> **DOCUMENT SEGMENT**
◇ ◇ ◇ ◇ ◇ ◇ ◇
The consulting firm released its 25th annual list highlighting growth leaders of the Technology Fast 50, Enterprise Fast 15, Clean Technology, and Companies-to-Watch.

Anders McKenzie, a partner and national leader for the Technology Fast 50 program at Deloitte Canada argued that the 2022 companies stand as a testament to how the Canadian tech sector is currently thriving.

“Despite unpredictable economic and global climates, tech companies from around the country are seizing new opportunities and meeting rapidly evolving market demands,” he said.

Nobul, a Toronto-based open digital marketplace connecting home buyers and sellers to real estate agents, became the first company in the award’s history to jump from the Companies-to-Watch category to the top of the Technology Fast 50 ranking in one year.

Nobul topped the Fast 50 list with a three-year growth trajectory of 72,944 percent, the third highest growth rate percentage in the award’s 25-year history.

Certn, a SaaS provider for background screenings, generated 6,407 percent in revenue growth, landing it second on the 2022 Fast 50 listing. The startup acquired Australian company InterCheck, a competitor in the identity verification space, in October, and raised $65.1 million CAD in a Series B round CAD in May.

Bloom Care Solutions rounded off the top three of the Fast 50 list. Bloom Care, which combines digital and in-home health services, posted revenues of 6,286 percent.

Just missing out of the top three, FinTech startup D1g1t slipped in at fourth place

Other notables included FinTech startup Brim Financial, which was ranked eighth, Wonderfi-owned Bitbuy ranked ninth, automotive online retailer Clutch took the 11th spot, and Dialogue Health landed at 17th.

In general, the Fast 50 category saw an average revenue growth rate among companies of 3,093 percent.

Hopper, the mobile-first travel marketplace, jumped from fifth spot last year on the Enterprise Fast 15 list to first place this year. The Montréal-based company, which closed $96 million USD ($130 million CAD) in equity funding in early November, posted revenue growth of 859 percent.

RELATED: Hopper closes $96 million USD from Capital One at more than $5 billion valuation

Toronto’s Flashfood grabbed the top spot in the Clean Technology category. Flashfood provides a mobile platform that connects people with grocery items approaching their best-by date, offering a discount of up to 50 percent off those items.
◇ ◇ ◇ ◇ ◇ ◇ ◇
> **WORK INSTRUCTION**
Using the text on the 2022 Technology Fast 50 list, answer these:
(a) What role does Anders McKenzie hold at Deloitte Canada?
(b) Which Australian company did Certn acquire in October?
(c) Which company took the top spot in the Clean Technology category?

> **GIVEN DATA**
◇ ◇ ◇ ◇ ◇ ◇ ◇
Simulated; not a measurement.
{"series": "3 layers of MoS₂, stacked as AbA BcB CaC", "what_changes": "the density of added electrons", "about": "These values are gathered from the members' own records, and the series may have further members that aren't given here. A pair of members is compared in the methods that have both. The methods disagree on it if two put it in opposite orders, each by more than any stated margin, and it's otherwise too close to tell if one is within that margin. Signs are counted likewise. A percentage is null where the mean size is within the margin. Agreement between methods doesn't show that they're right.", "quantities": [{"quantity": "the potential's step in the stack, in mV", "methods_and_checks": ["Plane-wave PAW DFT in VASP, for free-standing layers with static nuclei, each in its method's own structure. Each layer's type of structure is assumed, and it may never have been made in that form. A stacking's letters are its planes' sites from the bottom, with capitals for the anions and a space between layers. A step is the electrostatic potential in the vacuum above less that below. With carriers, r²SCAN+rVV10's steps are 38% off those measured in bilayers over one gate, and mostly too high. The atoms are held."], "members": [{"member": "−3×10¹³ electrons/cm²", "r²SCAN+rVV10": -54.2, "rev-vdW-DF2": -70.0, "rev-vdW-DF2 with spin–orbit coupling": -70.0, "LDA": -110.3}, {"member": "−1×10¹³ electrons/cm²", "r²SCAN+rVV10": -88.3, "rev-vdW-DF2": -105.0, "rev-vdW-DF2 with spin–orbit coupling": -104.9, "LDA": -147.1}, {"member": "−0.3×10¹³ electrons/cm²", "r²SCAN+rVV10": -103.4, "rev-vdW-DF2": -119.7, "rev-vdW-DF2 with spin–orbit coupling": -119.6, "LDA": -161.6}, {"member": "0×10¹³ electrons/cm²", "r²SCAN+rVV10": -110.3, "rev-vdW-DF2": -126.3, "rev-vdW-DF2 with spin–orbit coupling": -126.2, "LDA": -168.1}, {"member": "+0.3×10¹³ electrons/cm²", "r²SCAN+rVV10": -74.4, "rev-vdW-DF2": -112.8, "rev-vdW-DF2 with spin–orbit coupling": -112.6, "LDA": -155.9}, {"member": "+1×10¹³ electrons/cm²", "r²SCAN+rVV10": -39.9, "rev-vdW-DF2": -85.7, "rev-vdW-DF2 with spin–orbit coupling": -85.3, "LDA": -130.1}, {"member": "+3×10¹³ electrons/cm²", "r²SCAN+rVV10": -20.0, "rev-vdW-DF2": -36.3, "rev-vdW-DF2 with spin–orbit coupling": -35.4, "LDA": -74.3}], "agreement": {"margin": 0.5, "all methods": {"on_each_member's_sign": {"agree": 7, "disagree": 0}, "on_each_pair's_order": {"agree": 19, "disagree": 2}}, "rev-vdW-DF2 against r²SCAN+rVV10": {"on_each_member's_sign": {"agree": 7, "disagree": 0}, "on_each_pair's_order": {"agree": 19, "disagree": 2}, "mean_difference": -23.6, "mean_absolute_difference_as_percent_of_the_mean_size": 33.7, "mean_absolute_difference_in_changes_between_members_as_percent_of_their_mean_size": 31.3}, "rev-vdW-DF2 with spin–orbit coupling against r²SCAN+rVV10": {"on_each_member's_sign": {"agree": 7, "disagree": 0}, "on_each_pair's_order": {"agree": 19, "disagree": 2}, "mean_difference": -23.4, "mean_absolute_difference_as_percent_of_the_mean_size": 33.3, "mean_absolute_difference_in_changes_between_members_as_percent_of_their_mean_size": 31.4}, "LDA against r²SCAN+rVV10": {"on_each_member's_sign": {"agree": 7, "disagree": 0}, "on_each_pair's_order": {"agree": 19, "disagree": 2}, "mean_difference": -65.3, "mean_absolute_difference_as_percent_of_the_mean_size": 93.1, "mean_absolute_difference_in_changes_between_members_as_percent_of_their_mean_size": 36.9}}}]}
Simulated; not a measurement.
{"formula": "NiZnSb", "space_group": "F-43m", "property": "surface energy and work function", "of": {"face": "(1 1 1)", "terminations": ["Zn, with Ni at 0.85 Å beneath it as cut", "Sb, with Ni at 0.85 Å beneath it as cut"]}, "method": {"name": "r²SCAN on a slab", "program": "dft", "known_error": "In our r²SCAN tests, work functions were 0.2 eV too low on average and up to 0.7 (37 faces of 16 crystals), and five elements' mean surface energies within 21% of measurement; compounds' are untested."}, "notes": ["The slab has no spin, so any moment that Ni would take up at the face is left out.", "The surface stress is rough: in our test on one face of a metal, it went from 0.8 to 1.9 N/m with the mesh and the thickness.", "The cut breaks 20.0 Zn–Sb (2.94 Å), 6.7 Ni–Sb (2.55 Å) and 6.7 Ni–Zn (2.55 Å) bonds per nm², for the two new faces together.", "The slab's two sides differ, so its energy and stress are their means, and any pair of numbers is in the order of the terminations.", "The slab is bare and stoichiometric. A learned potential (PET-OMat) chose its cut and starting positions, from which r²SCAN relaxed it, with its middle held. A reconstruction may have been missed, and no other thickness was tried.", "The values leave out spin–orbit coupling."], "structure": {"cell": {"a": 5.882}, "sites": [["Ni", "4a", 0, 0, 0], ["Zn", "4c", 0.25, 0.25, 0.25], ["Sb", "4d", 0.75, 0.75, 0.75]], "relaxed_in": "r²SCAN", "starting_structure": "a calculated one from the Materials Project", "slab": {"atoms": 15, "thickness_A": 17.0, "surface_cell": {"a": 4.16, "b": 4.16, "gamma": 120.0}}}, "values": {"mean_surface_energy_J_per_m2": 0.97, "work_function_eV": [4.06, 4.75], "mean_tensile_surface_stress_averaged_over_directions_N_per_m": -0.3, "outer_atoms_move_out_from_slab_middle_A": [{"Zn": -0.31}, {"Sb": -0.04}]}, "ground_state": {"method": "r²SCAN", "program": "dft", "energy_above_hull_meV_per_atom": 0, "magnetic_order": "none"}, "run_times": {"this_property": ["The learned potential PET-OMat, first guess at the structure, which DFT may not use (3 atoms): 13 s on 4 vCPUs (AMD EPYC).", "The learned potential PET-OMat, screening and relaxations of candidate slabs, 3 runs (at most 112 atoms): from 34 s (1 face) to 71 s (7 faces) on 16 vCPUs, summing to 2.6 min.", "r²SCAN relaxation in a fixed cell, 2 runs (cell with vacuum, 4 steps): 52 s (15 atoms, 81 k-points) and 1.9 min (30 atoms, 49 k-points) on 4 vCPUs (Intel Xeon 6975P-C).", "r²SCAN relaxation in a fixed cell, 3 runs (cell with vacuum, 4 steps): from 20 s (15 atoms, 81 k-points) to 1.9 min (48 atoms, 36 k-points) on 16 vCPUs (AMD EPYC), summing to 3.0 min.", "r²SCAN single point, 6 runs: from 28 s (3 atoms, 3,380 k-points) to 2.0 min (30 atoms, 100 k-points, cell with vacuum) on 4 vCPUs, summing to 6.6 min.", "r²SCAN single point, 4 runs: from 17 s (15 atoms, 169 k-points, cell with vacuum) to 3.5 min (48 atoms, 65 k-points, cell with vacuum) on 16 vCPUs (AMD EPYC), summing to 5.2 min.", "Together these used 3.5 vCPU-hours.", "These runs were for 5 cuts of its faces together."]}}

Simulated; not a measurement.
{"formula": "ZrTi3V8", "space_group": "Cm", "property": "Bader charges", "method": {"name": "r²SCAN, with Bader's analysis of the density", "program": "our DFT code", "known_error": "In our tests on over 100 crystals, our DFT code's and VASP's mean charges of an element differed by 0.01 e in the median, and by about 0.3 e at most, in perchlorates, where our DFT code's match a calculation with all the electrons."}, "notes": ["Sites are numbered by element in the order of the structure's list, and are given only where an element's atoms differ by 0.05 e or more.", "A Bader charge is not an oxidation state: in a salt it's usually smaller, and in an alloy it also counts how the atoms share the space.", "Our own script averages the atoms' charges, and gives any maximum of the density on a bond between two like atoms of a non-metal or metalloid to those atoms.", "Electrons between the atoms, as in an electride, count as an atom's unless the density has a maximum there.", "The remaining notes are on the crystal's structure and ground state.", "r²SCAN can give a metal moments that are too large, or that the real one lacks, and can choose the wrong order."], "values": {"mean_charges_e": {"Zr": 1.02, "Ti": 1.07, "V": -0.53}, "charges_of_unlike_sites_e": {"V1": -0.55, "V2": -0.58, "V3": -0.53, "V4": -0.45, "V5": -0.57, "V6": -0.49}, "mean_basin_volumes_Å3": {"Zr": 16.0, "Ti": 12.3, "V": 16.7}}, "structure": {"cell": {"a": 8.947, "b": 5.142, "c": 8.106, "beta": 91.66}, "sites": [["Zr", "2a", 0, 0, 0], ["Ti", "2a", 0.0005, 0, 0.3833], ["Ti", "2a", 0.3329, 0, 0.5025], ["Ti", "2a", 0.3344, 0, 0.8721], ["V", "2a", 0.4934, 0, 0.1926], ["V", "2a", 0.6578, 0, 0.4398], ["V", "2a", 0.6608, 0, 0.938], ["V", "2a", 0.8414, 0, 0.6816], ["V", "4b", 0.0936, 0.2345, 0.6831], ["V", "4b", 0.257, 0.2506, 0.195]], "relaxed_in": "r²SCAN", "starting_structure": "a calculated one from the Alexandria database"}, "ground_state": {"method": "r²SCAN", "program": "our DFT code", "energy_above_hull_meV_per_atom": 91, "magnetic_order": "antiferromagnetic"}, "notes_on_the_results": {"notes": ["The remaining notes are on the crystal's structure and ground state.", "The crystal's relaxation began in space group P3m1 with 12 atoms in the primitive cell, and didn't keep that symmetry."]}, "run_times": {"this_property": ["Our DFT code, r²SCAN single point with Bader charges (24 atoms, 288 k-points, spin-polarised): 6.4 min on 16 vCPUs (AMD EPYC)."]}}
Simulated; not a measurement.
{"formula": "Ir4Zn5", "space_group": "I4/mmm", "property": "electric field gradients and quadrupole couplings", "method": {"name": "r²SCAN", "program": "our DFT code", "known_error": "In our tests on 74 crystals, 83 quadrupole couplings of various elements lay typically 10% from the measured ones, and within 25% four times in five, though small ones can be far off."}, "notes": ["The gradients are for atoms at rest. Vzz is the tensor's principal value of largest size. A coupling is the size of eQVzz/h, for the isotope's tabulated quadrupole moment Q (Stone, IAEA, INDC(NDS)-0833, 2021). A site's number counts its element's sites in the structure's order. The gradients are calculated with harder PAW data than usual, which can change the gradients at elements other than Ir by about a tenth.", "Spin–orbit coupling is left out, which can move the gradients at and beside Ir. In our tests it moved some heavy elements' by next to nothing, and Bi's in Bi₂Se₃ by over half.", "The gradient at Ir is less sure than the known error says. In our repeats of gradients over 0.3 × 10²¹ V/m² that passed our other checks, our DFT code's and VASP's sizes differed by over a quarter at 17 of 48 sites of Ni and 12 of 44 of Ir, against 4% of all others."], "caution": "Some of these results are doubtful; see the notes after them.", "values": {"sites": {"Zn1": {"Vzz_1e21_V_per_m2": 7.16, "asymmetry": 0.0, "isotope": "67Zn", "quadrupole_coupling_size_MHz": 21.1, "highest_NQR_line_MHz": 6.34}, "Zn2": {"Vzz_1e21_V_per_m2": 3.68, "asymmetry": 0.69, "isotope": "67Zn", "quadrupole_coupling_size_MHz": 10.9, "highest_NQR_line_MHz": 3.03}}}, "structure": {"cell": {"a": 7.979, "c": 3.888}, "sites": [["Ir", "8i", 0.3304, 0, 0], ["Zn", "2a", 0, 0, 0], ["Zn", "8h", 0.3306, 0.3306, 0]], "relaxed_in": "r²SCAN", "starting_structure": "a calculated one from the Alexandria database"}, "ground_state": {"method": "r²SCAN", "program": "our DFT code", "energy_above_hull_meV_per_atom": 96, "magnetic_order": "none"}, "notes_on_the_results": {"notes": ["By Löwdin's projections, Ir's d orbitals hold 8.34 electrons, and dxy + dx²−y² − (dxz + dyz)/2 − dz² is +0.06, with z along the axis of Vzz. These counts move charge from anions to cations, so they compare only between sites with like neighbours, and to about 0.03 electron. A positive imbalance makes Vzz more positive, but uneven p orbitals, which aren't counted, often outweigh it.", "At Zn1 and Zn2, a coarser mesh of k-points may change the gradient by up to a quarter, or by 0.04 × 10²¹ V/m² where it is small."]}, "run_times": {"this_property": ["Our DFT code, r²SCAN single point with electric field gradients (9 atoms, 3,993 k-points, 800 eV cutoff): 79 s on 16 vCPUs (AMD EPYC).", "Our DFT code, r²SCAN single point with electric field gradients (9 atoms, 1,536 k-points, 800 eV cutoff): 4.7 min on 4 vCPUs (Intel Xeon).", "Our DFT code, r²SCAN single point (9 atoms, 1,029 k-points): 43 s on 4 vCPUs (Intel Xeon).", "Together these used 43 vCPU-minutes."]}}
◇ ◇ ◇ ◇ ◇ ◇ ◇
> **SOLUTION TO THIS TASK**
(a) Partner and national leader for the Technology Fast 50 program
(b) InterCheck
(c) Flashfood